“We think your son could benefit from extra help outside of school,” his teacher announced during our first parent/teacher conference at an International School in Europe.
Blindsided by the gravity of the concern but at the ready with notepads, the PE teacher continued: “His swimming is far below standard.” “As in, he can’t pass the swimming test?” we asked reliving all the times we’d left him in the deep end, assuming. It’s not like we hadn’t invested in several summers of swim lessons. “Oh no, he can swim — but his technique, particularly his breaststroke, is very poor. We recommend you get him involved in an outside swim club.”
We did not write anything down. But had I, I would have passed this note to my husband: “She should see you swim.”
That same year our oldest son struggled through, working as hard as he possibly could, for his worst grade in high school. In Art. His project from that year hangs in our dining room now as a remembrance. And near as we can tell, our youngest son, who was in Kindergarten, was doing everything but learning how to read.
Those memories came flooding back when I read an article a few weeks ago. In the article “The parent trap: the greater a country’s income inequality, the likelier parents are to push their kids to work hard,” the authors make the case that parents in countries with the greatest income inequality (USA, China, Russia) stress hard work and achievement over other values (like independence and imagination) which has led to the rise of helicopter parenting and an arms race for a diminishing number of opportunities. Almost prophetically, the US college admissions scandal broke soon after.
We certainly haven’t been immune to the tendency for overdrive in wanting our kids to succeed but we’ve also benefited from leaving the nest of Seattle. Your parenting is bound to evolve when you are doing it across cultures and in different educational environments. When you have been a witness to models where swimming proficiency is a core life skill, where the arts are as rigorous as any academic subject and where educators have a different approach to early literacy you start to understand that every culture has their own priorities. There isn’t one ladder that everyone is trying to climb.

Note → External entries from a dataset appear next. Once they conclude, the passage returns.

Estimated by a model fitted to DFT

Formula, Method, Remark, Work of separation W_sep [J/m2]
Ni₂Si(001) (Pnma) grown on ZrSi₂(001) (Cmcm), estimated r²SCAN+rVV10, -, 3.76
W(100) (Im3̄m) grown on LaSb(100) (Fm3̄m), estimated r²SCAN+rVV10, -, 3.22
Cmce Ga(001) on I41/amd TiO2(112), estimated r²SCAN+rVV10, this method failed a lab check: work of separation, 0.47
Ni₃P(110) (I4̄) grown on LaGa₂(0001) (P6/mmm), estimated r²SCAN+rVV10, -, 2.7
Pm-3m HfRu(110) on P4/mmm TaRu(110), estimated r²SCAN+rVV10, -, 5.01
SrWO₄(101) (I4₁/a) grown on NbBO₄(110) (I4₁/amd), estimated r²SCAN+rVV10, -, 0.31
P4/mmm NbRu(111) on Fm-3m PbS(100), estimated r²SCAN+rVV10, this method failed a lab check: work of separation, 2.37
Nb₃Sn(110) (Pm3̄n) grown on NdSb(100) (Fm3̄m), estimated r²SCAN+rVV10, -, 2.22
Ge₂ON₂(100) (Cmc2₁) grown on GaN(112̄0) (P6₃mc), estimated r²SCAN+rVV10, -, 2.2
Fd-3m YNi2(110) on P63/mmc Ru(10-11), estimated r²SCAN+rVV10, -, 4.62
Ni₃P(110) (I4̄) grown on LuPd(111) (Pm3̄m), estimated r²SCAN+rVV10, -, 2.75
Ni₂Si(100) (Pnma) grown on HfO₂(001) (P4₂/nmc), estimated r²SCAN+rVV10, this method failed a lab check: work of separation, 1.62
Pnma Sb2Se3(100) on Pnma LaInO3(100), estimated r²SCAN+rVV10, -, 0.62
ThCu₂P₂(101̄1) (P3̄m1) grown on MgTe(112̄0) (P6₃mc), estimated r²SCAN+rVV10, -, 0.44
Ga₂O₃(100) (C2/m) grown on Cu₂ZnGeTe₄(100) (I4̄), estimated r²SCAN+rVV10, -, 0.23
Mo(100) (Im3̄m) grown on BaMg₂As₂(101̄1) (P3̄m1), estimated r²SCAN+rVV10, this method failed a lab check: work of separation, 1.57
R-3m PtCoO2(0001) on P4/mmm MnPd(001), estimated r²SCAN+rVV10, -, 5.45
Nb₂C(100) (Pnma) grown on LaBr₃(101̄0) (P6₃/m), estimated r²SCAN+rVV10, this method failed a lab check: work of separation, 0.92
Tc(0001) (P6₃/mmc) grown on Ti₂O(011̄1) (P3̄m1), estimated r²SCAN+rVV10, -, 4.11
Pm-3m CsHgF3(100) on R-3m CdCl2(0001), estimated r²SCAN+rVV10, -, 0.3
Fe₃Al(110) (Fm3̄m) grown on LaCu₂(101̄1) (P6/mmm), estimated r²SCAN+rVV10, -, 2.58
WB₂(0001) (P6₃/mmc) grown on Hf₂Ge(112) (I4/mcm), estimated r²SCAN+rVV10, -, 4.56
Ba₅Ta₄O₁₅(0001) (P3̄m1) grown on BeS(111)B (F4̄3m), estimated r²SCAN+rVV10, -, 1.17
NdMg₂(111) (Fd3̄m) grown on HoTe(100) (Fm3̄m), estimated r²SCAN+rVV10, -, 1.32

There’s lots of ladders and paths, enough to make it difficult to chart your kid against the others. As my husband likes to say, “the bar isn’t set."
We haven’t shied away from the message of hard work but we’ve seen how putting more value on independence has been a fly wheel for one of our kids to internalize hard work. And we’re aware that if not for the opportunities to take risks outside of the world of sports which was our comfort zone, we might have inadvertently lidded one of our kid’s creativity. Above all, we’ve noticed that the exposure to other models has abstracted our children from the cookie cutter machine of what makes a winner and allowed them to accelerate the process of getting to know themselves. The child who was trying to teach himself Icelandic a few years ago has moved on to other pursuits but how fun that he gave it a go.
Even with all this “insight,” we still don’t always get it right as parents.
That awareness came into focus several weeks ago with our son who is in the final push of studying for the GCSE. The GCSE is a set of exams taken in the UK at age 16 after 2 full years of study and your results determine what school and what you can study for your last two years of high school. He doesn’t have his sights on a top school but he has marks he needs to hit to get into the schools he wants. The exams are this May and in preparation he had said yes when I suggested he take an optional, highly regarded review course outside of school over Easter break.
After signing him up, he happened to see the receipt for the class on the desk. He was furious that I hadn’t told him how much it would cost and I was surprised that he was furious. He refused to accept what he believed to be an unfair advantage by taking a course that only the privileged could afford to buy. He was adamant that I get a refund and that he was fully capable of self study.
I don’t think it’s wrong to give our kids what we can, but he made it clear that we were giving him the wrong thing. We wanted to give him peace of mind, and maybe a few extra points on his exam, but in my blindness to help him I overlooked the cost to his sense of social justice. He wanted to do his small part to keep the playing field level or at least not “pile on” more advantage. I suspect there are a lot of young people who share both his cynicism and idealism for how the system should work.
As parents we can’t always tell in the moment when our kids are avoiding something they don’t want to do or when they are standing up for something they feel strongly about. When we heard “I’ll do it myself!” when they were three years old, we thought it was cute and gave them healthy boundaries and soon they were dressing themselves. “I’ll do it myself!” at sixteen is a bigger conversation but the potential for upside is also bigger. We backed down and he in turn has doubled down on his own efforts.
Our kids need our support and guidance, but they also need us to trust their inner voice when they hear it. That is certain to take them further than any marginal gain a highly regarded opportunity could ever do.